In July, the opposition at Pollensa town hall was outraged at the exclusion of six properties in Puerto Pollensa from the town hall’s catalogue for protection of “buildings with historical, artistic, architectural and scenic interest”. A long-running row, this related to old houses on the paseos Voramar and Colom, which more or less conform to what is commonly referred to as the pinewalk. All from the early part of the last century, they were Ca l’Adroguer, Can Franc, Can Mena, Can Morató, Can Ques and Can Tugores.
Former mayor, Miquel Àngel March of Junts Avançam, said that the Council of Mallorca had on two occasions demanded that these buildings be included in the catalogue, which acts as giving them listed status. The Council is the ultimate arbiter of what constitutes a heritage asset, but it doesn’t have the power to enforce protection unless it has direct responsibility for this protection. The decision therefore lay with the town hall, and decisions to give protection (or not) - as March pointed out - are influenced by the issue of potential compensation. This refers to compensation to owners who are prevented from redeveloping the properties because of listed status.

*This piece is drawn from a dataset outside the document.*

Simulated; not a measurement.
{"formula": "Mo2Ni9Zn", "space_group": "P4/mmm", "property": "relaxed structure and formation energy", "method": {"name": "r²SCAN", "program": "dft", "known_error": "On magnetic metals in our tests, it missed measured formation enthalpies by 0.08 eV per atom and volumes by 2% on average. Its competing phases and elements may have used any of our builds. Put on one zero, their energies agreed within 0.13 meV per atom in nine of ten, but about one magnetic run in fifty ended in another state."}, "notes": ["A learned potential took the relaxation's first steps, and DFT finished it. No distortion of lower symmetry was looked for, except any that an order of spins or orbitals brings, so the crystal may be unstable against one.", "The hull is built from a list of measured and predicted phases of these elements, in the same method. Most of those were relaxed by a learned potential and then loosely by DFT, which in a few left the potential's cell as it was.", "In our tests the cohesive energies of 22 transition metals missed by 0.4 eV per atom on average, and a compound carries its elements' errors in proportion.", "The states at the Fermi level are averaged over about 0.1 eV.", "A label such as Ni1 counts that element's sites, in the structure's order.", "The formation energy is relative to bcc Mo, ferromagnetic fcc Ni and hcp Zn.", "Our list of phases has no other structure of this formula, so none was compared."], "caution": "Some of these results are doubtful; see the notes after them.", "values": {"formation_energy_eV_per_atom": -0.02, "energy_above_hull_meV_per_atom": 68, "cohesive_energy_eV_per_atom": 4.57, "band_gap_eV": 0.0, "states_at_fermi_level_per_eV_per_atom": 0.96, "unenhanced_sommerfeld_coefficient_mJ_per_K2_per_mol_of_atoms": 2.26, "density_g_per_cm3": 9.53, "volume_Å3_per_atom": 11.41, "magnetic_order": "ferromagnetic", "kind_of_order_is_decided_in_this_method": false, "net_moment_μB_per_formula_unit": 1.97, "dimensions_of_bonding": 3, "is_polar": false, "nearest_neighbours_Å": {"Mo–Ni": 2.49, "Ni–Ni": 2.52, "Ni–Zn": 2.52}, "neighbours": {"Mo": "12 Ni (4 at 2.49, 4 at 2.53 and 4 at 2.58 Å) [cuboctahedron]", "Ni1": "8 Ni at 2.52 Å and 4 Zn at 2.53 Å [cuboctahedron]", "Ni2": "8 Ni at 2.53 Å and 4 Mo at 2.58 Å [cuboctahedron]", "Ni3": "4 Mo at 2.53 Å and 8 Ni at 2.53 Å [cuboctahedron]", "Ni4": "2 Mo at 2.49 Å, 8 Ni (2 at 2.52 and 6 at 2.53 Å) and 2 Zn at 2.52 Å [cuboctahedron]", "Zn": "12 Ni (8 at 2.52 and 4 at 2.53 Å) [cuboctahedron]"}, "shortest_distances_of_other_pairs_Å": {"Mo–Zn": 3.5, "Mo–Mo": 3.57, "Zn–Zn": 3.57}, "lowest_mixture_of_other_formulas": [{"formula": "MoNi6Zn", "space_group": "P4/mmm", "share_of_atoms": 0.667, "formation_energy_eV_per_atom": -0.106, "structure_is_from": "OQMD"}, {"formula": "MoNi3", "space_group": "Pmmn", "share_of_atoms": 0.333, "formation_energy_eV_per_atom": -0.054, "structure_is_from": "the Materials Project"}], "energy_above_that_mixture_meV_per_atom": 68}, "structure": {"cell": {"a": 3.573, "c": 10.723}, "sites": [["Mo", "2g", 0, 0, 0.3266], ["Ni", "1c", 0.5, 0.5, 0], ["Ni", "2e", 0, 0.5, 0.5], ["Ni", "2h", 0.5, 0.5, 0.3326], ["Ni", "4i", 0, 0.5, 0.1655], ["Zn", "1a", 0, 0, 0]], "relaxed_in": "r²SCAN", "before_relaxation": {"source": "a calculated one from the Alexandria database", "space_group": "P4/mmm", "cell": {"a": 3.615, "c": 10.848}, "sites": [["Mo", "2g", 0, 0, 0.3271], ["Ni", "1c", 0.5, 0.5, 0], ["Ni", "2e", 0, 0.5, 0.5], ["Ni", "2h", 0.5, 0.5, 0.3338], ["Ni", "4i", 0, 0.5, 0.1666], ["Zn", "1a", 0, 0, 0]]}}, "notes_on_the_results": {"notes": ["The magnetic order is undecided, since the lowest states are too close to rank with confidence. DFT often gives a metal weak moments that the real one lacks, so this one's may not be real."]}, "run_times": {"relaxation_and_ground_state": ["The learned potential PET-OMat, first guess at the structure, which DFT may not use (12 atoms): 11 s on 4 vCPUs (AMD EPYC).", "r²SCAN single point, 6 runs (12 atoms): from 17 s (256 k-points, light settings) to 68 s (256 k-points, spin-polarised, light settings) on 4 vCPUs (Intel Xeon), summing to 3.5 min.", "r²SCAN single point, 5 runs (spin-polarised): from 11 s (12 atoms, 600 k-points) to 75 s (24 atoms, 392 k-points) on 16 vCPUs, summing to 2.4 min.", "r²SCAN relaxation (12 atoms, 288 k-points, spin-polarised, 6 steps): 11 s on 16 vCPUs (AMD EPYC).", "r²SCAN single point (12 atoms, 256 k-points, spin-polarised, light settings): 15 min on 4 vCPUs (Intel Xeon).", "r²SCAN single point, 7 runs (24 atoms, 128 k-points, spin-polarised, light settings): 46 s to 4.4 min each on 16 vCPUs, summing to 18 min.", "r²SCAN single point with band energies (12 atoms, 784 k-points, bands at 170 k-points, spin-polarised): 20 s on 16 vCPUs (AMD EPYC).", "Together these used 6.7 vCPU-hours."]}}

The opposition is now even more infuriated by the fact that the approval for this exclusion was passed as a matter of urgency at the council meeting on July 24. Five months on and the documentation hasn’t been sent to the Council of Mallorca who, via its urban planning and heritage departments, is the body which is responsible for definitively approving the catalogue. Junts Avançam say: “The action of the government team is doubly irresponsible. Firstly, it reduced the proposed catalogue and it has now delayed the submission to the Council.”